Arts Council England will relocate its 8,000-piece collection to a former IKEA store in an effort to create a legacy for Coventry City of Culture.
Coventry City Council
A National Collections Centre is a "once in a lifetime opportunity" to create a unique landmark facility - and a legacy for Coventry City of Culture.
Coventry City Council will vote next week on plans to start refurbishing a five-storey former IKEA building in the city centre in the coming year, opening the centre in August 2023.
Arts Council England (ACE) will relocate the 8,000 works in its collection from two storage sites, while Culture Coventry Trust will use space for storing and exhibiting collections from Herbert Art Gallery and Museum and the Coventry Transport Museum. The British Council has also confirmed Coventry as the preferred location to house its collection.
The undisclosed cost of the project, expected to exceed £1m per year, will be covered by capital grants and rent from the centre's tenants. Work exploring the feasibility of "more expansive options" is ongoing, according to a council report.
Coventry City Councillor David Welsh, who has responsibility for culture and the arts, said the centre will create a base for some of the UK's foremost national artworks and cultural organisations.

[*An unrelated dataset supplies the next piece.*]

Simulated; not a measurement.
{"formula": "C15H23NO", "space_group": "C2", "property": "band gap", "method": {"name": "HSE06, without phonons or spin–orbit coupling, but for the values that name the coupling", "program": "dft", "known_error": "In our tests on crystals of molecules or rare-gas atoms, HSE06's gap was 2 to 4.6 eV narrower than our G₀W₀'s and 3.8 narrower than one measured band gap, though 0.3 above one edge of absorption."}, "notes": ["Coordinates of k are in the reciprocal axes of the conventional cell."], "values": {"band_gap_eV": 5.09, "gap_type": "indirect", "valence_top_at": "zone-boundary point k = (1, 0, 0)", "conduction_bottom_at": "Γ", "least_direct_gap_eV": 5.13, "least_direct_gap_at": "Γ", "band_gap_with_spin_orbit_eV": 5.09}, "structure": {"cell": {"a": 15.991, "b": 5.78, "c": 14.488, "beta": 95.82}, "sites": [["C", "4c", 0.0288, -0.0047, 0.2134], ["C", "4c", 0.065, 0.0478, 0.3847], ["C", "4c", 0.0784, 0.3778, 0.2758], ["C", "4c", 0.0871, 0.1159, 0.2884], ["C", "4c", 0.1022, 0.4572, 0.9253], ["C", "4c", 0.1091, 0.6279, 0.5954], ["C", "4c", 0.1323, 0.2437, 0.9584], ["C", "4c", 0.1472, 0.5849, 0.8658], ["C", "4c", 0.176, 0.2517, 0.6483], ["C", "4c", 0.1906, 0.4916, 0.6108], ["C", "4c", 0.2077, 0.1591, 0.9316], ["C", "4c", 0.2224, 0.5, 0.838], ["C", "4c", 0.2307, 0.1395, 0.2258], ["C", "4c", 0.2523, 0.2867, 0.8717], ["C", "4c", 0.2447, 0.1338, 0.3297], ["H", "4c", 0.0004, 0.0958, 0.3937], ["H", "4c", 0.0358, 0.0555, 0.7851], ["H", "4c", 0.0143, 0.4279, 0.2867], ["H", "4c", 0.0308, 0.8083, 0.2235], ["H", "4c", 0.0432, 0.5245, 0.9449], ["H", "4c", 0.0478, 0.034, 0.1447], ["H", "4c", 0.0719, 0.8611, 0.3947], ["H", "4c", 0.0609, 0.5259, 0.5551], ["H", "4c", 0.0867, 0.6744, 0.6616], ["H", "4c", 0.1069, 0.1358, 0.4378], ["H", "4c", 0.0973, 0.1428, 0.0046], ["H", "4c", 0.0887, 0.4309, 0.2054], ["H", "4c", 0.121, 0.4753, 0.3252], ["H", "4c", 0.1187, 0.787, 0.5573], ["H", "4c", 0.1239, 0.7518, 0.8405], ["H", "4c", 0.1408, 0.2587, 0.7088], ["H", "4c", 0.14, 0.1512, 0.5943], ["H", "4c", 0.1893, 0.7218, 0.1505], ["H", "4c", 0.2317, -0.006, 0.9578], ["H", "4c", 0.2134, 0.3111, 0.1989], ["H", "4c", 0.2336, 0.2992, 0.3623], ["H", "4c", 0.2357, 0.1652, 0.6684], ["H", "4c", 0.2507, 0.822, 0.4821], ["O", "4c", 0.2212, 0.4704, 0.5202], ["N", "4c", 0.1724, 0.0225, 0.2806]], "relaxed_in": "r²SCAN+rVV10", "starting_structure": "a measured one from the Crystallography Open Database"}, "ground_state": {"method": "r²SCAN+rVV10", "program": "dft", "energy_above_hull_meV_per_atom": 131, "band_gap_eV": 4.11, "magnetic_order": "none"}, "notes_on_the_results": {"notes": ["Spin–orbit coupling doesn't change the gap in r²SCAN on this structure, and so is taken not to change HSE06's.", "The remaining notes are on the crystal's structure and ground state.", "Its volume ends 7% smaller than in the measured structure from which it began. The calculation leaves out thermal and zero-point expansion."]}, "run_times": {"this_property": ["HSE06 single point with band energies (80 atoms, 12 k-points, bands at 5 k-points): 42 s on 32 vCPUs (Intel Xeon).", "r²SCAN single point, 2 runs (80 atoms): 14 s (16 k-points) and 43 s (80 k-points) on 16 vCPUs (Intel Xeon).", "r²SCAN single point with band energies, 2 runs (80 atoms, 16 k-points): 28 s (bands at 25 k-points) and 45 s (bands at 39 k-points) on 16 vCPUs (Intel Xeon).", "r²SCAN+SOC single point with band energies (80 atoms, 16 k-points, with a search for the band edges over many further k-points): 3.6 min on 16 vCPUs (Intel Xeon).", "Together these used 1.9 vCPU-hours.", "Of these, the runs added for a study of the band edges with spin–orbit coupling (methods run: r²SCAN, r²SCAN+SOC) used 93 vCPU-minutes.", "A calculation may also rest on runs that weren't added for it."]}}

"This exciting and amazing proposal really is a once in a lifetime opportunity to create something Coventry people can be rightly proud of as well as a national and international centre of excellence that will be a lasting legacy from our year as City of Culture."
The primary project partners - ACE, Coventry City Council, Culture Coventry Trust - will work in collaboration with Coventry City of Culture
Spokespeople for the project said it would not be sited in Coventry were it not for the City of Culture year.
Coventry City of Culture Trust Chair David Burbidge said a lasting legacy for the showcase is crucial to creating long term change for the city.
A public exhibition space within the centre will open up opportunities for engagement, education and research. Coventry University has expressed interest in working with the centre to develop skills and potential future jobs for its 4,000 arts and humanities students.
The centre has the added benefit of freeing up Whitefriars Monastery, which currently stores an extensive transport collection and a human history collection for the Culture Coventry Trust, returning it to "its glory as an accessible, historic site of local and national significance," according to council documents.
By consolidating the challenges of collections management onto one site, Coventry will benefit from "the significant expertise and experience of working alongside national collections management teams".
"As well as providing a permanent and purpose-built facility... the proposals also provide an opportunity to convert an otherwise large, iconic and vacant building into a nationally significant and economically active asset for the city."
The National Collections Centre will provide "an important and recognisable platform" for Coventry to lead the national 'levelling up' agenda.
Coventry City Council believes not pursuing the centre now would mean missing out on opportunities to forge national partnerships, attract investment, and "demonstrate genuine physical and cultural legacy from the UK City of Culture 2021".
The facility will make Coventry the distribution centre for national art loans, positioning the 75-year-old Arts Council Collection "at the heart of this country," according to ACE Chief Executive Darren Henley.
Burbidge, of the City of Culture Trust, said: "Bringing national collections with international significance to Coventry will help to cement the city as a hugely important part of the UK's cultural profile."